Based on the description above, is this an experiment or observational study? Briefly justify your answer.
this is an observational study because nothing is really being tested and a survey is being taking in order to collect data.
#2) Read in the data set cdc. The file cdc.csv can be found on Canvas.
cdc <- read.csv("cdc.csv.csv")
Examine the data frame using any of the techniques demonstrated in class. Identify the data types (discrete, continuous, etc) for the following columns. Be specific a. height: numerical continuous b. age:numerical discrete c. gender: categorical nomial d. exerany:categorical nomial
Hint. You have to think a little more about exerany (any exercise?). The values 0 & 1 are codes for no (0) and yes (1).
nrow(cdc)
## [1] 20000
ncol(cdc)
## [1] 9
#4) A city council has requested a household survey be conducted in a suburban area of their city. The area is broken into many distinct and unique neighborhoods, some including large homes, some with only apartments, and others a diverse mixture of housing structures. Identify the sampling methods described below, and comment on whether or not you think they would be effective in this setting.
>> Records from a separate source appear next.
# Excerpts of the DFT runs: KSe5Br3N4O3

Calculated with VASP (r²SCAN+rVV10).

The nominal charges in KSe5Br3N4O3 are K +1, Se +4, Br -1, N -3 and O -2.

VASP, the last line of OSZICAR for every state that had DFT:
polymorph S2, state S2, 64 atoms: 1 F= -.71445457E+03 E0= -.71445457E+03  d E =-.942649E-25
    E0 / atoms = -714.45457 / 64 = -11.16335 eV
polymorph S1, state S1, 64 atoms: 1 F= -.71443234E+03 E0= -.71443234E+03  d E =-.158701E-19
    E0 / atoms = -714.43234 / 64 = -11.16301 eV
polymorph S5, state S5, 32 atoms: 1 F= -.35720161E+03 E0= -.35720161E+03  d E =-.132228E-26
    E0 / atoms = -357.20161 / 32 = -11.16255 eV
polymorph S6, state S6, 64 atoms: 1 F= -.71437255E+03 E0= -.71437255E+03  d E =-.678543E-12
    E0 / atoms = -714.37255 / 64 = -11.16207 eV
polymorph S4, state S4, 32 atoms: 1 F= -.35717024E+03 E0= -.35717024E+03  d E =-.664377E-23
    E0 / atoms = -357.17024 / 32 = -11.16157 eV
polymorph F1, state F1-1, 32 atoms: 1 F= -.35716839E+03 E0= -.35716839E+03  d E =-.135070E-23
    E0 / atoms = -357.16839 / 32 = -11.16151 eV
polymorph S3, state S3, 32 atoms: 1 F= -.35716797E+03 E0= -.35716797E+03  d E =-.180512E-29
    E0 / atoms = -357.16797 / 32 = -11.16150 eV
polymorph S7, state S7, 64 atoms: 1 F= -.71431308E+03 E0= -.71431308E+03  d E =-.873045E-12
    E0 / atoms = -714.31308 / 64 = -11.16114 eV
polymorph S44, state S44, 32 atoms: 1 F= -.35713881E+03 E0= -.35713881E+03  d E =-.640298E-20
    E0 / atoms = -357.13881 / 32 = -11.16059 eV
polymorph S20, state S20, 64 atoms: 1 F= -.71427544E+03 E0= -.71427544E+03  d E =-.184465E-23
    E0 / atoms = -714.27544 / 64 = -11.16055 eV
polymorph S68, state S68, 32 atoms: 1 F= -.35710404E+03 E0= -.35710404E+03  d E =-.302275E-13
    E0 / atoms = -357.10404 / 32 = -11.15950 eV
polymorph S46, state S46, 64 atoms: 1 F= -.71400465E+03 E0= -.71400465E+03  d E =-.129241E-25
    E0 / atoms = -714.00465 / 64 = -11.15632 eV
polymorph S1468, state S1468, 32 atoms: 1 F= -.35663075E+03 E0= -.35663075E+03  d E =-.482090E-31
    E0 / atoms = -356.63075 / 32 = -11.14471 eV
polymorph F1, state F1-SQS, 32 atoms: 1 F= -.35647577E+03 E0= -.35647577E+03  d E =-.482753E-24
    E0 / atoms = -356.47577 / 32 = -11.13987 eV
The same for the competing phases that are in no reaction up to 1200 K:
BrK (a lone molecule), 2 atoms: 1 F= -.23031790E+02 E0= -.23031790E+02  d E =-.502212E-15
    E0 / atoms = -23.03179 / 2 = -11.51590 eV
Br2 (a lone molecule), 2 atoms: 1 F= -.25526571E+02 E0= -.25526571E+02  d E =-.517526E-19
    E0 / atoms = -25.52657 / 2 = -12.76329 eV

VASP's OSZICAR for state S44:
       N       E                     dE             d eps       ncg     rms          rms(c)
DAV:   1    -0.357186757951E+03   -0.35719E+03   -0.40218E+00  4880   0.122E+01    0.164E+00
DAV:   2    -0.357149275887E+03    0.37482E-01   -0.50741E-01  5840   0.391E+00    0.965E-01
DAV:   3    -0.357145056298E+03    0.42196E-02   -0.75634E-02  5496   0.112E+00    0.689E-01
DAV:   4    -0.357141367918E+03    0.36884E-02   -0.20696E-02  6648   0.110E+00    0.266E-01
DAV:   5    -0.357139558383E+03    0.18095E-02   -0.96701E-03  5928   0.529E-01    0.145E-01
DAV:   6    -0.357139385013E+03    0.17337E-03   -0.28712E-03  6080   0.241E-01    0.858E-02
DAV:   7    -0.357139000868E+03    0.38414E-03   -0.44256E-04  5816   0.136E-01    0.394E-02
DAV:   8    -0.357138817133E+03    0.18374E-03   -0.32139E-04  5352   0.892E-02    0.240E-02
DAV:   9    -0.357138802112E+03    0.15021E-04   -0.19896E-04  5880   0.538E-02    0.144E-02
DAV:  10    -0.357138808823E+03   -0.67112E-05   -0.51318E-05  4384   0.281E-02
   1 F= -.35713881E+03 E0= -.35713881E+03  d E =-.640298E-20

VASP's OUTCAR for state S44, positions and forces, with the atoms in the order N N N N N N N N O O O O O O K K Se Se Se Se Se Se Se Se Se Se Br Br Br Br Br Br:
 POSITION                                       TOTAL-FORCE (eV/Angst)
 -----------------------------------------------------------------------------------
      6.76947      1.60928      3.30062        -0.004027      0.006983      0.003301
      2.48502      4.61584      5.20152        -0.005930      0.006360      0.006960
      2.51572      4.96460      4.16135         0.005981     -0.004065     -0.003448
      1.06239      2.18960      3.28840         0.003989     -0.006849     -0.003491
      5.95965      6.40688      3.69756         0.007868     -0.003165     -0.021448
      6.96773      9.85475      4.97558        -0.002392      0.000321      0.005150
      6.82492      9.85903      3.88766         0.002701     -0.001301     -0.005662
      6.32062      5.72688      2.91534        -0.008461      0.004239      0.023794
      4.20513      6.11164      8.22096        -0.015900      0.006659     -0.002763
      7.08914     12.05350      9.70221        -0.006544      0.007181      0.002088
      4.65081      8.34375      6.86857        -0.003003     -0.005468     -0.000399
      9.10630     10.30704      7.83628         0.003915      0.000446     -0.004684
      4.71482     11.49634      7.10448        -0.004976     -0.015775     -0.005064
      8.18334      8.94031     10.26478        -0.017967      0.010994      0.013650
      2.51647      3.99251      8.19908        -0.000807     -0.003028     -0.001581
      6.54281      9.83714      8.01633        -0.000499     -0.000239      0.000627
      3.22813      6.27165     11.02035         0.000527      0.005869      0.004471
      4.90378      6.72195      6.86083         0.013624     -0.006855     -0.004814
      7.30920      4.08966      0.19774         0.000470      0.001692      0.001343
      6.84250      7.60103     12.52473         0.011232     -0.006565     -0.005103
      8.58654     11.67385     10.24253         0.009730      0.002249     -0.018254
      8.25470     11.26838     12.63151         0.018176      0.059951      0.041645
      9.94444     10.85363      6.52502         0.002701      0.016990     -0.001427
      2.01128      0.22279      0.55803         0.011503     -0.037708     -0.008731
      9.64682      9.16237      0.37254        -0.042096     -0.014988     -0.013975
      9.50954      8.23661      9.57554         0.006801     -0.003584     -0.013050
      5.43924      3.30279      6.17528        -0.000087     -0.000373     -0.003870
      4.05125      2.94141      1.38702        -0.005186     -0.001853     -0.011820
      7.48012      6.73598      7.41875         0.002719      0.002907      0.008600
      6.51428      4.16403     10.45624        -0.000988     -0.009189      0.009687
      2.86378      7.79370      2.32060         0.003254      0.002478     -0.004434
      4.61189      9.63549     10.65617         0.013668     -0.014315      0.012702
 -----------------------------------------------------------------------------------
    total drift:                                0.001120      0.000026      0.004890

# A search for the first reaction for F1-1: Mg5Sn4O2F14

Its self-consistent runs, the preliminary ones and those for corrections included. Energies and band edges depend on the cutoff and k-points, and different programs and functionals share no zero
| Program | Functional | Cutoff (eV) | Cell | Å³/atom | k-points | Energy (eV) | Pressure (GPa) | Largest force (eV/Å) |
| --- | --- | --- | --- | --- | --- | --- | --- | --- |
| VASP | r2scan+rvv10 (spin) | 500 | Mg2F4 | 10.788 | 20 | −42.61829 |  | 0.0567 |
| VASP | r2scan+rvv10 | 600 | Mg2F4 | 10.663 | 16 | −42.62235 | −0.072 | 0.0026 |
| VASP | r2scan+rvv10 | 600 | Mg2F4 | 10.663 | 63 | −42.62247 | −0.071 | 0.0030 |
| VASP | r2scan+rvv10 (spin) | 500 | Sn8F16 | 18.086 | 6 | −297.78426 |  | 0.1090 |
| VASP | r2scan+rvv10 | 600 | Sn8F16 | 16.643 | 6 | −297.94441 | 0.045 | 0.0163 |
| VASP | r2scan+rvv10 | 600 | Sn8F16 | 16.643 | 20 | −297.94744 | 0.075 | 0.0169 |
| VASP | r2scan+rvv10 (spin) | 500 | Sn2O4 | 12.091 | 15 | −83.33456 |  | 0.0493 |
| VASP | r2scan+rvv10 | 600 | Sn2O4 | 12.034 | 12 | −83.33603 | −0.226 | 0.0032 |
| VASP | r2scan+rvv10 | 600 | Sn2O4 | 12.034 | 42 | −83.34061 | −0.148 | 0.0051 |
| VASP | r2scan+rvv10 (spin) | 500 | Ca10F5 | 28.522 | 6 | −161.09037 |  | 0.1512 |
| VASP | r2scan+rvv10 (spin) | 600 | Ca10F5 | 28.144 | 13 | −161.16098 | 0.001 | 0.0221 |
| VASP | r2scan+rvv10 | 500 | Ca10F5 | 28.144 | 21 | −160.84768 |  | 0.0874 |
| VASP | r2scan+rvv10 (spin) | 500 | Ca10F5 | 28.144 | 21 | −160.86506 |  | 0.0876 |
| VASP | r2scan+rvv10 (spin) | 600 | Ca10F5 | 28.144 | 36 | −161.15312 | −0.016 | 0.0384 |
| VASP | r2scan+rvv10 (spin) | 500 | Ca2F6 | 11.819 | 18 | −65.28829 |  | 0.0969 |
| VASP | r2scan+rvv10 (spin) | 600 | Ca2F6 | 11.754 | 32 | −65.27925 | −0.020 | 0.0066 |
| VASP | r2scan+rvv10 | 500 | Ca2F6 | 11.754 | 48 | −65.31796 |  | 0.0132 |
| VASP | r2scan+rvv10 (spin) | 500 | Ca2F6 | 11.754 | 48 | −65.28390 |  | 0.0110 |
| VASP | r2scan+rvv10 (spin) | 500 | Ca2F6 | 11.754 | 48 | −65.28541 |  | 0.0081 |
| VASP | r2scan+rvv10 (spin) | 500 | Ca2F6 | 11.754 | 48 | −65.31796 |  | 0.0141 |
| VASP | r2scan+rvv10 (spin) | 500 | Ca4F12 | 11.754 | 42 | −130.63603 |  | 0.0121 |
| VASP | r2scan+rvv10 (spin) | 500 | Ca2F6 | 11.754 | 53 | −65.28646 |  | 0.0108 |
| VASP | r2scan+rvv10 (spin) | 500 | Ca4F12 | 11.754 | 28 | −130.64431 |  | 0.0169 |
| VASP | r2scan+rvv10 | 600 | Ca2F6 | 11.754 | 138 | −65.28955 | −0.586 | 0.0094 |
| VASP | r2scan+rvv10 (spin) | 500 | Ca1F2 | 13.533 | 10 | −30.16720 |  | 0.0000 |
| VASP | r2scan+rvv10 | 600 | Ca1F2 | 13.219 | 8 | −30.17696 | 0.033 | 0.0000 |
| VASP | r2scan+rvv10 | 600 | Ca1F2 | 13.219 | 29 | −30.17706 | 0.017 | 0.0000 |
| VASP | r2scan+rvv10 (spin) | 500 | Ca4F8 | 12.305 | 12 | −120.42224 |  | 0.0464 |
| VASP | r2scan+rvv10 | 600 | Ca4F8 | 12.062 | 10 | −120.42164 | −0.067 | 0.0078 |
| VASP | r2scan+rvv10 | 600 | Ca4F8 | 12.062 | 36 | −120.42181 | −0.007 | 0.0057 |
| VASP | r2scan+rvv10 (spin) | 500 | Ca2F4 | 15.940 | 12 | −59.77253 |  | 0.0643 |
| VASP | r2scan+rvv10 | 600 | Ca2F4 | 15.615 | 9 | −59.76114 | 0.026 | 0.0021 |
| VASP | r2scan+rvv10 | 600 | Ca2F4 | 15.615 | 33 | −59.76117 | 0.016 | 0.0021 |
| VASP | r2scan+rvv10 (spin) | 500 | Ca2Mg2F8 | 12.230 | 15 | −102.52708 |  | 0.0413 |
| VASP | r2scan+rvv10 | 600 | Ca2Mg2F8 | 12.033 | 10 | −102.52344 | −0.020 | 0.0019 |
| VASP | r2scan+rvv10 | 600 | Ca2Mg2F8 | 12.033 | 48 | −102.52342 | −0.027 | 0.0020 |
| VASP | r2scan+rvv10 (spin) | 500 | Ca2Sn4F12 | 16.546 | 11 | −209.42508 |  | 0.0591 |
| VASP | r2scan+rvv10 | 600 | Ca2Sn4F12 | 15.951 | 10 | −209.44412 | 0.060 | 0.0200 |
| VASP | r2scan+rvv10 | 600 | Ca2Sn4F12 | 15.951 | 43 | −209.44467 | 0.045 | 0.0200 |
| VASP | r2scan+rvv10 (spin) | 500 | Mg2F4 | 10.794 | 15 | −42.63151 |  | 0.0286 |
| VASP | r2scan+rvv10 | 600 | Mg2F4 | 10.663 | 12 | −42.62252 | −0.068 | 0.0003 |
| VASP | r2scan+rvv10 | 600 | Mg2F4 | 10.663 | 42 | −42.62253 | −0.066 | 0.0005 |
| VASP | r2scan+rvv10 (spin) | 500 | Sn12O24 | 12.013 | 6 | −499.65001 |  | 0.0407 |
| VASP | r2scan+rvv10 | 600 | Sn12O24 | 11.934 | 6 | −499.66321 | 0.078 | 0.0116 |
| VASP | r2scan+rvv10 | 600 | Sn12O24 | 11.934 | 18 | −499.67825 | 0.047 | 0.0098 |
# A shear to the peak of the stress for S9: VCo5F20

Its self-consistent runs, the preliminary ones and those for corrections included. Energies and band edges depend on the cutoff and k-points, and different programs and functionals share no zero. A gap that is reported also takes in k-points off these meshes
| Program | Functional | Cutoff (eV) | Cell | Å³/atom | k-points | Energy (eV) | Band edges on its mesh (eV) | Pressure (GPa) | Largest force (eV/Å) |
| --- | --- | --- | --- | --- | --- | --- | --- | --- | --- |
| Our DFT code | r2scan+rvv10 (spin) | 500 | Co5V1F20 | 11.621 | 18 | −44759.30191 | 3.4701 4.2652 | −0.874 | 0.1950 |
| Our DFT code | r2scan+rvv10 (spin) | 500 | Co5V1F20 | 11.688 | 31 | −44759.33228 | 3.4686 4.2086 | 0.008 | 0.0073 |
| Our DFT code | r2scan+rvv10 (spin) | 500 | Co5V1F20 | 11.688 | 76 | −44759.33235 | 3.4685 4.2063 | 0.008 | 0.0073 |
| Our DFT code | r2scan+rvv10 (spin) | 500 | Co5V1F20 | 11.688 | 71 | −44759.33237 | 3.4686 4.2071 | 0.008 | 0.0073 |
| Our DFT code | r2scan+rvv10 (spin) | 500 | Co5V1F20 | 11.688 | 62 | −44759.32906 | 3.4685 4.2100 | 0.109 | 0.0016 |
| Our DFT code | r2scan+rvv10 (spin) | 500 | Co5V1F20 | 11.804 | 62 | −44759.32370 | 3.3297 4.0927 | −0.324 | 0.0019 |
| Our DFT code | r2scan+rvv10 (spin) | 500 | Co5V1F20 | 11.804 | 62 | −44759.32419 | 3.3368 4.0870 | −0.284 | 0.0020 |
| Our DFT code | r2scan+rvv10 (spin) | 500 | Co5V1F20 | 11.804 | 62 | −44759.32323 | 3.3395 4.0787 | −0.296 | 0.0019 |
| Our DFT code | r2scan+rvv10 (spin) | 500 | Co5V1F20 | 11.688 | 62 | −44759.32371 | 3.4751 4.2153 | 0.118 | 0.0005 |
| Our DFT code | r2scan+rvv10 (spin) | 500 | Co5V1F20 | 11.688 | 62 | −44759.32661 | 3.4616 4.2145 | 0.088 | 0.0010 |
| Our DFT code | r2scan+rvv10 (spin) | 500 | Co5V1F20 | 11.719 | 62 | −44759.32937 | 3.4335 4.1764 | −0.001 | 0.0011 |
| Our DFT code | r2scan+rvv10 (spin) | 500 | Co5V1F20 | 11.812 | 62 | −44759.28680 | 3.3241 4.0835 | 0.032 | 0.0013 |
| Our DFT code | r2scan+rvv10 (spin) | 500 | Co5V1F20 | 11.822 | 62 | −44758.94557 | 3.1985 3.9498 | −0.505 | 0.0017 |
| Our DFT code | r2scan+rvv10 (spin) | 500 | Co5V1F20 | 11.841 | 62 | −44759.25105 | 3.4529 3.9394 | −0.029 | 0.0018 |
| Our DFT code | r2scan+rvv10 (spin) | 500 | Co5V1F20 | 11.646 | 62 | −44759.29942 | 3.6664 4.1311 | 0.554 | 0.0009 |
| Our DFT code | r2scan+rvv10 (spin) | 500 | Co5V1F20 | 11.847 | 62 | −44759.30954 | 3.4428 3.9208 | −0.131 | 0.0022 |
| Our DFT code | r2scan+rvv10 (spin) | 500 | Co5V1F20 | 11.808 | 62 | −44758.72965 |  | −0.366 | 0.0026 |
| Our DFT code | r2scan+rvv10 (spin) | 500 | Co5V1F20 | 11.559 | 62 | −44758.72835 |  | 0.510 | 0.0011 |
| Our DFT code | r2scan+rvv10 (spin) | 500 | Co5V1F20 | 11.712 | 62 | −44758.73656 |  | −0.030 | 0.0020 |
| Our DFT code | r2scan+rvv10 (spin) | 500 | Co5V1F20 | 11.707 | 62 | −44758.73684 |  | −0.021 | 0.0016 |
| Our DFT code | r2scan+rvv10 (spin) | 500 | Co5V1F20 | 11.701 | 62 | −44758.73688 |  | 0.004 | 0.0018 |
| Our DFT code | r2scan+rvv10 (spin) | 500 | Co5V1F20 | 11.750 | 62 | −44759.32062 | 3.3977 4.1452 | 0.001 | 0.0025 |
| Our DFT code | r2scan+rvv10 (spin) | 500 | Co5V1F20 | 11.750 | 62 | −44759.32062 | 3.3968 4.1448 | −0.002 | 0.0013 |
| Our DFT code | r2scan+rvv10 (spin) | 500 | Co5V1F20 | 11.782 | 62 | −44759.30631 | 3.3604 4.1136 | 0.009 | 0.0014 |
| Our DFT code | r2scan+rvv10 (spin) | 500 | Co5V1F20 | 11.783 | 62 | −44759.30630 | 3.3584 4.1115 | 0.004 | 0.0015 |
| Our DFT code | r2scan+rvv10 (spin) | 500 | Co5V1F20 | 11.817 | 62 | −44759.28682 | 3.3195 4.0782 | 0.019 | 0.0011 |
| Our DFT code | r2scan+rvv10 (spin) | 500 | Co5V1F20 | 11.823 | 62 | −44759.28684 | 3.3123 4.0712 | −0.006 | 0.0010 |
| Our DFT code | r2scan+rvv10 (spin) | 500 | Co5V1F20 | 11.822 | 62 | −44759.28683 | 3.3142 4.0731 | 0.007 | 0.0022 |
| Our DFT code | r2scan+rvv10 (spin) | 500 | Co5V1F20 | 11.823 | 62 | −44759.28683 | 3.3131 4.0721 | −0.003 | 0.0011 |
| Our DFT code | r2scan+rvv10 (spin) | 500 | Co5V1F20 | 11.862 | 62 | −44759.26261 | 3.2711 4.0329 | 0.003 | 0.0015 |
| Our DFT code | r2scan+rvv10 (spin) | 500 | Co5V1F20 | 11.863 | 62 | −44759.26261 | 3.2696 4.0316 | −0.002 | 0.0008 |
| Our DFT code | r2scan+rvv10 (spin) | 500 | Co5V1F20 | 11.904 | 62 | −44759.23396 | 3.2277 3.9911 | 0.006 | 0.0006 |
| Our DFT code | r2scan+rvv10 (spin) | 500 | Co5V1F20 | 11.944 | 62 | −44759.20112 | 3.1855 3.9508 | 0.019 | 0.0007 |
| Our DFT code | r2scan+rvv10 (spin) | 500 | Co5V1F20 | 11.948 | 62 | −44759.20113 | 3.1819 3.9472 | 0.009 | 0.0010 |
| Our DFT code | r2scan+rvv10 (spin) | 500 | Co5V1F20 | 11.992 | 62 | −44759.16450 | 3.1359 3.9031 | 0.016 | 0.0010 |
| Our DFT code | r2scan+rvv10 (spin) | 500 | Co5V1F20 | 11.994 | 62 | −44759.16454 | 3.1332 3.9006 | −0.001 | 0.0020 |
| Our DFT code | r2scan+rvv10 (spin) | 500 | Co5V1F20 | 12.041 | 62 | −44759.12450 | 3.0850 3.8548 | 0.014 | 0.0015 |
| Our DFT code | r2scan+rvv10 (spin) | 500 | Co5V1F20 | 12.043 | 62 | −44759.12453 | 3.0829 3.8526 | −0.001 | 0.0016 |
| Our DFT code | r2scan+rvv10 (spin) | 500 | Co5V1F20 | 12.091 | 62 | −44759.08142 | 3.0328 3.8046 | 0.011 | 0.0015 |
| Our DFT code | r2scan+rvv10 (spin) | 500 | Co5V1F20 | 12.140 | 62 | −44759.09933 | 3.1249 3.6282 | −0.016 | 0.0007 |
| Our DFT code | r2scan+rvv10 (spin) | 500 | Co5V1F20 | 12.145 | 62 | −44759.10363 | 3.1181 3.6242 | −0.046 | 0.0010 |
| Our DFT code | r2scan+rvv10 (spin) | 500 | Co5V1F20 | 12.139 | 62 | −44759.10435 | 3.1225 3.6315 | −0.040 | 0.0017 |
| Our DFT code | r2scan+rvv10 (spin) | 500 | Co5V1F20 | 12.133 | 62 | −44759.10420 | 3.1284 3.6375 | −0.021 | 0.0013 |
| Our DFT code | r2scan+rvv10 (spin) | 500 | Co5V1F20 | 12.128 | 62 | −44759.10410 | 3.1335 3.6425 | −0.005 | 0.0011 |
| Our DFT code | r2scan+rvv10 (spin) | 500 | Co5V1F20 | 12.067 | 62 | −44759.10335 | 3.0584 3.8284 | 0.011 | 0.0024 |
| Our DFT code | r2scan+rvv10 (spin) | 500 | Co5V1F20 | 12.110 | 62 | −44759.05775 | 3.0064 3.7872 | 0.021 | 0.0012 |
| Our DFT code | r2scan+rvv10 (spin) | 500 | Co5V1F20 | 12.109 | 62 | −44759.05839 | 3.0114 3.7878 | 0.028 | 0.0015 |
| Our DFT code | r2scan+rvv10 (spin) | 500 | Co5V1F20 | 12.113 | 62 | −44759.05863 | 3.0095 3.7835 | 0.020 | 0.0019 |
| Our DFT code | r2scan+rvv10 (spin) | 500 | Co5V1F20 | 12.116 | 62 | −44759.05874 | 3.0067 3.7803 | 0.011 | 0.0006 |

Randomly sample 50 households from the city. # yes this would be effective due to the randomness of the sample being able to avoid bias
Divide the city into neighborhoods, and sample 20 households from each neighborhood. # yes this would be good cause it is covering teh entire testing area
Divide the city into neighborhoods, randomly sample 10 neighborhoods, and sample all households from those neighborhoods. # no becasue this would not cover all of the neighborhoods
Divide the city into neighborhoods, randomly sample 10 neighborhoods, and then randomly sample 20 households from those neighborhoods. # yes thsi would becactive becasue then it would still be random
Sample the 200 households closest to the city council offices. # no because this would be within the same district instead of the overall larger area”